If you thought plant-based eating meant leaving your favorite creamy pasta sauces in the past, you were wrong! This delectable vegan pasta alla vodka tastes downright sinful without any dairy whatsoever. With Valentine’s Day right around the corner, I can’t think of a better way to impress your honey.
Penne alla Vodka hit the scene in a big way during the 1980s, and has been a staple of Italian-American cuisine ever since. This tasty pink sauce is a favorite among carb-loaders of all ages, and as soon as you taste it for yourself you’ll understand why.
While some recipes call for wine, beer or other spirits to impart a particular flavor to a dish, not so with neutral vodka. In this recipe, vodka acts to extract maximum flavor from the onions, garlic and red pepper flakes while tempering the acidity of the tomatoes and leaving no lingering flavors behind.
In a non-vegan vodka sauce, heavy cream would also be added to give the pasta its signature pink hue. Cashew cream takes center stage in this vegan version, creating a velvety smooth tomato sauce that will rival your favorite Italian restaurant. As an added bonus, it’s completely soy free and much healthier than the omnivorous kind!
Recommended Ingredients & Equipment
This simple Pasta Alla Vodka recipe is made with mostly pantry ingredients, many of which I’d bet you already have on hand. And best of all, it can be made in just about 30 minutes!

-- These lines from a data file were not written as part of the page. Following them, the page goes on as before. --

Cu -10.345 -1.992 0.024
Cu -10.421 2.001 0.008
Cu -6.257 2.131 0.003
Cu -1.977 2.179 -0.009
Cu -14.723 6.244 -0.034
Cu -10.404 6.291 -0.005
Cu -6.334 10.402 0.046
Cu -10.424 10.503 -0.041
Cu -10.354 14.681 -0.044
Cu -6.267 6.421 0.051
Se -10.221 -4.152 1.22
Se -10.688 0.007 1.216
Se -6.059 -0.005 1.187
Se -10.194 4.17 1.177
Se -6.488 4.237 1.193
Se -10.636 8.417 1.185
Se -6.486 12.577 1.212
Se -5.971 8.417 1.263
Cd -8.213 8.443 2.448
Cd -8.488 -0.023 2.463
Si -8.35 4.205 2.581
Cd -12.519 4.018 2.719
Cd -4.179 4.41 2.753
Te -12.519 1.76 4.142
Te -4.186 6.685 4.149
Te -8.364 2.253 4.19
Te -8.332 6.162 4.18

One Si vacancy (Cd6Cu12Se12Si5Te12, charge -3, atomic moments summing to 0.7 μB), relaxed in r2SCAN+rVV10:
47
Lattice="-4.1736 8.4191 5.6345 -4.1736 8.4191 -5.6345 -8.3473 -8.4191 0" pbc="T T T"
Se -10.177 -0.017 -4.461
Se -6.53 8.426 -4.458
Se -10.686 4.217 -4.447
Se -6.025 4.194 -4.447
Si -8.323 -0.02 -3.073
Cd -8.363 4.234 -3.099
Cd -4.182 8.428 -3.085
Si -8.373 8.45 -3.062
Si -12.541 4.207 -3.025
Si -4.163 4.227 -3.026
Te -8.313 -2.022 -1.546
Te -8.318 1.944 -1.492
Te -8.339 6.495 -1.471
Te -8.344 10.448 -1.526
Te -12.54 2.262 -1.412
Te -4.159 2.272 -1.439
Te -12.516 6.155 -1.423
Te -4.136 6.171 -1.413
Cu -6.358 -6.302 -0.036
Cu -6.273 -2.098 -0.015
Cu -10.337 -1.994 0.012
Cu -10.404 1.98 0.001
Cu -6.253 2.135 -0.004
Cu -2.011 2.165 -0.001
Cu -14.693 6.247 0
Cu -10.415 6.277 0.008
Cu -6.269 6.432 0.037
Cu -10.42 10.521 -0.034
Cu -10.367 14.703 -0.041
Cu -6.341 10.397 0.05
Se -10.216 -4.161 1.2
Se -10.69 -0.012 1.225
Se -6.054 0.003 1.176
Se -10.189 4.145 1.172
Se -6.493 4.25 1.178
Se -10.639 8.418 1.17
Se -6.483 12.575 1.197
Se -5.972 8.411 1.275
Cd -8.471 -0.013 2.447
Cd -8.23 8.437 2.435
Si -8.345 4.205 2.588
Cd -12.503 3.952 2.662
Cd -4.187 4.477 2.668
Te -12.542 1.682 4.189
Te -8.361 2.256 4.192
Te -8.34 6.165 4.182
Te -4.166 6.749 4.207

One interstitial Se atom (Cd6Cu12Se13Si6Te12, charge -2), loosely relaxed in r2SCAN+rVV10:
49
Lattice="-4.1736 8.4191 5.6345 -4.1736 8.4191 -5.6345 -8.3473 -8.4191 0" pbc="T T T"
Se -10.617 3.621 -4.574
Se -6.28 8.485 -4.461
Se -10.164 0.02 -4.368
Se -6.219 4.228 -4.404
Si -8.241 8.577 -3.189
Si -4.329 4.223 -3.07
Si -12.346 4.447 -3.057
Cd -12.447 0.007 -2.966
Si -8.279 -0.013 -2.993
Cd -8.542 4.109 -3.038
Te -8.433 -2.112 -1.635
Te -8.403 6.54 -1.628
Te -12.456 2.283 -1.474
Te -4.119 2.353 -1.434
Te -4.216 6.145 -1.433
Te -8.241 10.384 -1.426
Te -8.255 1.887 -1.316
Te -12.47 5.675 -0.598
Cu -6.497 -2.72 -0.112
Cu -1.939 2.148 -0.067
Cu -14.755 6.541 -0.137
Cu -6.379 6.491 -0.14
Cu -10.456 -2.178 0.003
Cu -2.157 -2.07 0.046
Cu -10.422 2.094 0.032
Cu -10.357 10.598 0.005
Cu -6.155 10.654 0.003
Cu -6.158 2.471 0.074
Cu -10.199 6.484 0.138
Se -5.672 0.326 0.956
Se -6.812 12.752 1.076
Se -10.133 -4.239 1.228
Se -10.819 -0.036 1.16
Se -9.932 4.216 1.188
Se -6.224 8.518 1.159
Se -6.363 4.488 1.254
Se -10.589 8.543 1.265
Se -7.483 -1.865 1.93
Cd -12.578 4.274 2.036
Si -4.35 8.479 2.474
Si -8.2 4.185 2.639
Cd -4.049 4.209 2.578
Cd -8.388 8.387 2.778
Cd -9.27 -0.501 3.345
Te -12.474 2.076 3.95
Te -8.069 2.055 3.953
Te -4.314 6.557 4.128
Te -8.447 6.074 4.326
Cu -10.254 1.717 5.195

One interstitial Se atom (Cd6Cu12Se13Si6Te12, charge -1, atomic moments summing to 0.7 μB), loosely relaxed in r2SCAN+rVV10:
49
Lattice="-4.1736 8.4191 5.6345 -4.1736 8.4191 -5.6345 -8.3473 -8.4191 0" pbc="T T T"
Se -10.588 3.846 -4.649
Se -6.271 8.435 -4.466
Se -10.186 0.077 -4.379
Se -6.135 4.21 -4.427
Si -8.222 8.471 -3.199
Cd -8.475 4.14 -3.092
Si -12.366 4.444 -3.085
Si -8.301 0.023 -3.01
Si -4.273 4.191 -3.048
Cd -12.449 -0.013 -2.947
Te -8.41 6.503 -1.581
Te -8.358 -2 -1.536
Te -12.461 2.302 -1.517
Te -8.27 10.36 -1.508
Te -8.325 1.933 -1.366
Te -4.117 2.303 -1.423
Te -4.189 6.116 -1.425
Te -12.505 5.707 -0.639
Cu -6.355 6.413 -0.12
Cu -14.788 6.521 -0.062
Cu -6.187 10.642 -0.066
Cu -10.436 -2.149 -0.004
Cu -2.119 -2.103 0.014
Cu -10.468 2.103 0.03
Cu -1.955 2.117 -0.042
Cu -6.226 2.319 -0.003
Cu -10.347 10.577 -0.007
Cu -6.324 -2.247 0.095
Cu -10.241 6.455 0.179
Se -5.628 0.144 0.833
Se -6.218 8.497 1.107
Se -6.702 12.718 1.121
Se -10.12 -4.23 1.189
Se -10.828 -0.019 1.155
Se -10.015 4.194 1.204
Se -6.4 4.362 1.19
Se -10.601 8.541 1.262
Se -7.557 -1.792 2.103
Cd -12.56 4.312 2.239
Cd -4.064 4.199 2.512
Si -4.367 8.475 2.456
Si -8.224 4.113 2.601
Cd -8.368 8.369 2.722
Cd -9.474 -0.449 3.453
Te -12.488 2.038 3.995
Te -8.073 2.019 3.951
Te -4.29 6.521 4.089
Te -8.372 6.029 4.243
Cu -10.254 1.852 5.257

One interstitial Se atom (Cd6Cu12Se13Si6Te12, charge -3, atomic moments summing to 0.6 μB), loosely relaxed in r2SCAN+rVV10:
49
Lattice="-4.1736 8.4191 5.6345 -4.1736 8.4191 -5.6345 -8.3473 -8.4191 0" pbc="T T T"
Cu -6.33 6.367 -5.577
Se -10.62 3.606 -4.625
Se -10.136 0.064 -4.375
Se -6.264 4.229 -4.402
Se -6.226 8.489 -4.428
Si -8.204 8.576 -3.184
Si -4.361 4.22 -3.081
Si -12.326 4.487 -3.062
Si -8.283 -0.026 -2.972
Cd -8.589 4.086 -3.044
Cd -12.381 0.035 -2.925
Te -8.446 -2.164 -1.673
Te -8.429 6.529 -1.631
Te -4.23 6.14 -1.452
Te -12.454 2.266 -1.404
Te -4.117 2.363 -1.43
Te -8.242 10.378 -1.412
Te -8.26 1.881 -1.284
Te -12.463 5.636 -0.559
Cu -6.391 6.48 -0.162
Cu -6.531 -2.705 -0.106
Cu -1.931 2.135 -0.075
Cu -14.745 6.562 -0.115
Cu -10.461 -2.184 -0.018
Cu -10.412 10.607 -0.011
Cu -10.408 2.158 0.097
Cu -6.162 2.465 0.079
Cu -10.224 6.53 0.143
Cu -6.165 10.632 0.056
Se -5.593 0.318 0.919
Se -10.842 -0.038 1.12
Se -6.861 12.76 1.06
Se -10.135 -4.24 1.204
Se -9.885 4.278 1.231
Se -6.314 4.502 1.238
Se -6.253 8.483 1.177
Se -10.588 8.574 1.296
Se -7.537 -1.796 1.928
Cd -12.592 4.188 1.982
Si -4.351 8.451 2.457
Cd -4.019 4.197 2.573
Si -8.135 4.22 2.663
Cd -8.391 8.385 2.807
Cd -9.404 -0.527 3.41
Te -8.011 2.013 3.826
Te -12.464 2.059 3.937
Te -4.317 6.535 4.129
Te -8.454 6.092 4.359
Cu -10.185 1.707 5.076

One interstitial Te atom (Cd6Cu12Se12Si6Te13, charge -2), loosely relaxed in r2SCAN+rVV10:
49
Lattice="-4.1736 8.4191 5.6345 -4.1736 8.4191 -5.6345 -8.3473 -8.4191 0" pbc="T T T"
Cu -10.416 2.24 -5.527
Cu -5.878 6.63 -5.278
Se -10.419 0.068 -4.372
Se -10.925 4.293 -4.305
Se -5.813 4.44 -4.178
Se -6.39 8.717 -4.207
Si -8.326 7.487 -3.743
Cd -8.416 4.265 -3.156
Si -8.484 0.03 -3.105
Si -12.672 4.126 -2.863
Si -3.985 4.205 -2.844
Cd -4.2 8.301 -2.801
Te -8.332 -1.957 -1.512
Te -8.338 1.942 -1.533
Te -4.09 2.075 -1.508
Te -8.399 6.429 -1.367
Te -12.592 2.204 -1.255
Te -8.34 10.135 -1.318
Te -12.479 6.094 -1.247
Te -4.063 6.067 -1.196
Te -4.174 -2.321 -0.178
Cu -10.38 1.673 -0.075
Cu -6.221 1.999 -0.143
Cu -2.028 2.191 -0.048
Cu -6.293 6.191 0.037
Cu -10.31 10.974 0.039
Cu -10.271 -2.238 0.142
Cu -14.623 6.366 0.078
Cu -10.381 6.414 0.234
Cu -6.357 10.572 0.19
Cu -6.669 -1.854 0.373
Se -11.125 8.733 0.89
Se -10.184 3.762 0.973
Se -6.376 4.048 1.148
Se -5.712 8.345 1.128
Se -6.362 12.701 1.343
Se -10.363 -4.29 1.386
Se -10.393 -0.175 1.385
Se -6.162 0.214 1.478
Cd -8.384 9.374 1.542
Si -8.368 4.237 2.298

Here is everything you need.
Ingredient Notes
- Pasta – While I used penne for this particular recipe, you can easily substitute any short, textured, hollow noodle in its place. Rigatoni, ziti, rotini, or mostaccioli would all work great.
- Cashews – Make sure your cashews are raw and unsalted.
- Vegan Butter – Look for a high-quality non-hydrogenated vegan butter. I recommend either Earth Balance or Miyoko’s.
- Vegan Parmesan – I recommend Violife parmesan. It is creamy, melty, and tastes exactly how I remember parmesan to taste. If you don’t have access to Violife, you can make your own parmesan.
- Canned Whole Tomatoes – Wherever possible, opt for organic, non-GMO roma tomatoes.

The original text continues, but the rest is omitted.